Stephanie Langin-Hooper is a scholar of ancient Mesopotamian and ancient Greek art history. Her primary research concerns the role of miniature objects – figurines, seals, coins, and jewelry – as instruments of identity creation and mediators of social relationships in the multicultural environment of Seleucid-Parthian Babylonia (southern Iraq, after the conquests of Alexander the Great, c. 330 BCE – 224 CE). Her first book, Figurines in Hellenistic Babylonia: Miniaturization and Cultural Hybridity, was published by Cambridge University Press in 2020. Her articles have appeared in the American Journal of Archaeology, Cambridge Archaeological Journal, IRAQ, World Archaeology, and Oxford Journal of Archaeology. Along with Becky Martin, she co-edited The Tiny and the Fragmented: Miniature, Broken, or Otherwise Incomplete Objects in the Ancient World, published by Oxford University Press in 2018.

 

Jeremy Steinberg is a PhD candidate in Religious Studies at the University of Pennsylvania. He holds a Bachelor of Arts in Religion from Haverford College and a Post-Baccalaureate Certificate in Classical Languages from Penn. Jeremy studies Jewish literature at the intersection of Religious Studies and Classical Studies, predicating his scholarship on the premise that Jews were fully integrated participants in ancient Greek and Roman cultures. In his dissertation, Jeremy examines the discursive frameworks that surround the Bible as understood by Jewish reading and writing communities in the Hellenistic period (roughly 300 BCE-100 CE). He argues that in this period, Jewish texts came to be subject to a set of Greco-Roman assumptions about what texts are and how they act—a substantial shift which he describes as the making of the Bible into literature. Jeremy is also interested in ancient formulations of Jewish identity, particularly in the western Diaspora.


Closing Remarks

Angelina Eimannsberger is a Ph.D. candidate in Comparative Literature and Literary Theory, with a certificate in Gender, Sexuality, and Women’s Studies, at the University of Pennsylvania.

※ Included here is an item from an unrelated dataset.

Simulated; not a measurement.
{"formula": "Y2CoRhZn", "space_group": "Imm2", "property": "plasma frequency and Fermi velocity", "method": {"name": "r²SCAN", "program": "The DFT code and BoltzTraP2 26.3.1", "known_error": "In our tests on 28 metals, its plasma frequencies missed the measured ones by 13% in the median and were mostly too high, most of all in the magnets Fe and FeSn, at 1.7 and 2.6 times the measured."}, "notes": ["BoltzTraP2 interpolated the bands from 2186 irreducible k-points. The sums over the Fermi surface are at 300 K, without spin–orbit coupling, averaged over magnetic domains. The plasma frequency is Drude's, unscreened. All electrons are taken to have one mean free path λ, which isn't calculated. Correlations that make electrons heavier are left out.", "These are the figures of the magnetic order that is given, and can change much with that order.", "The remaining notes are on the crystal's structure and ground state.", "r²SCAN puts the magnetic metals Cr, Fe and Co too low in energy beside many of their compounds, so one that has been made can seem unstable, most of all where that element is among its competing phases.", "r²SCAN can give a metal moments that are too large, or that the real one lacks, and can choose the wrong order."], "values": {"plasma_frequency_eV": 2.38, "rms_fermi_velocity_1e5_m_per_s": 2.97, "resistivity_times_mean_free_path_1e-16_ohm_m2": 29.1, "lowest_plasma_frequency_eV": 2.23, "highest_plasma_frequency_eV": 2.59, "resistivity_times_mean_free_path_along_best_axis_1e-16_ohm_m2": 27.6, "resistivity_times_mean_free_path_along_worst_axis_1e-16_ohm_m2": 30.4}, "structure": {"cell": {"a": 4.2, "b": 8.245, "c": 5.555}, "sites": [["Y", "4d", 0, 0.2916, 0], ["Co", "2a", 0, 0, 0.2704], ["Rh", "2a", 0, 0, 0.7093], ["Zn", "2b", 0, 0.5, 0.5074]], "relaxed_in": "r²SCAN", "starting_structure": "a calculated one from the Open Quantum Materials Database"}, "ground_state": {"method": "r²SCAN", "program": "dft", "energy_above_hull_meV_per_atom": 54, "magnetic_order": "antiferromagnetic"}, "notes_on_the_results": {"notes": ["The plasma frequency is 2.59 eV along c, 2.32 along a and 2.23 along b, with a root mean square of 2.38. On their own k-mesh, these sums have 0.48 states per eV and atom at the Fermi level.", "The resistivity times λ is 27.6 × 10⁻¹⁶ Ω m² along c, 29.6 along b and 30.4 along a, with a harmonic mean of 29.1."]}, "run_times": {"this_property": ["r²SCAN single point with band energies, 10 runs (10 atoms, 432 k-points, spin-polarised): from 34 s (bands at 111 k-points) to 72 s (bands at 729 k-points) on 16 vCPUs (AMD EPYC), summing to 10 min.", "BoltzTraP2, band interpolation and Boltzmann transport, 4 runs (10 atoms, 10 bands): from 3 s (111 irreducible k-points) to 19 s (2,186 irreducible k-points) on 4 vCPUs (AMD EPYC), summing to 31 s.", "Together these used 2.7 vCPU-hours."]}}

Her dissertation is titled Trivial Pursuits: Women Readers, Materialist Feminism, and the New Life of Bookishness in the Twenty-First Century and explores possibilities and limitations of feminist reading communities in and around book clubs, social media, and the romance genre with a mixed-methods approach that includs literary criticism, digital ethnography, and gender studies. Her most recent publication is the co-authored essay "Genre Juggernaut: Measuring ‘Romance’" in PublicBooks and she has the peer-reviewed article “The Romance Shop Around the Corner: How Women Readers Created a New Kind of Independent Bookstore” forthcoming with New Americanist.


Keynote

Mana Kia is an Associate Professor in the Department of Middle Eastern, South Asian, and African Studies at Columbia University. She is a scholar of the connected histories of early modern Persianate Asia with a focus on the circulation of people, texts, practices, and ideas just before the dominance of modern European colonial power. She is the author of Persianate Selves: Memories of Place and Origin before Nationalism (Stanford, 2020).

 

Maryam Athari is a historian of twentieth-century global art, specializing in Middle Eastern and Iranian art. She earned her Ph.D. in Art History from Northwestern University, along with certificates in Middle Eastern Studies and Critical Theory. Her research explores mid-twentieth-century Iranian art, focusing on transregional exchanges between Iran, the United States, Europe, and East Asia. She has also worked on the history of modern Iraqi architecture and photography, for which she received AMCA’s 2020 Rhonda A. Saad Prize for the best paper in Modern and Contemporary Arab Art. With experience in curatorial departments at various museums nationwide, including the Museum of Fine Arts Houston, the National Gallery of Art, and the Menil Collection, she is also an alumna of the Center for Curatorial Leadership. Her writing has appeared in the Iranian art journal Herfeh:Honarmand, in CAA.reviews, and is forthcoming in Third Text.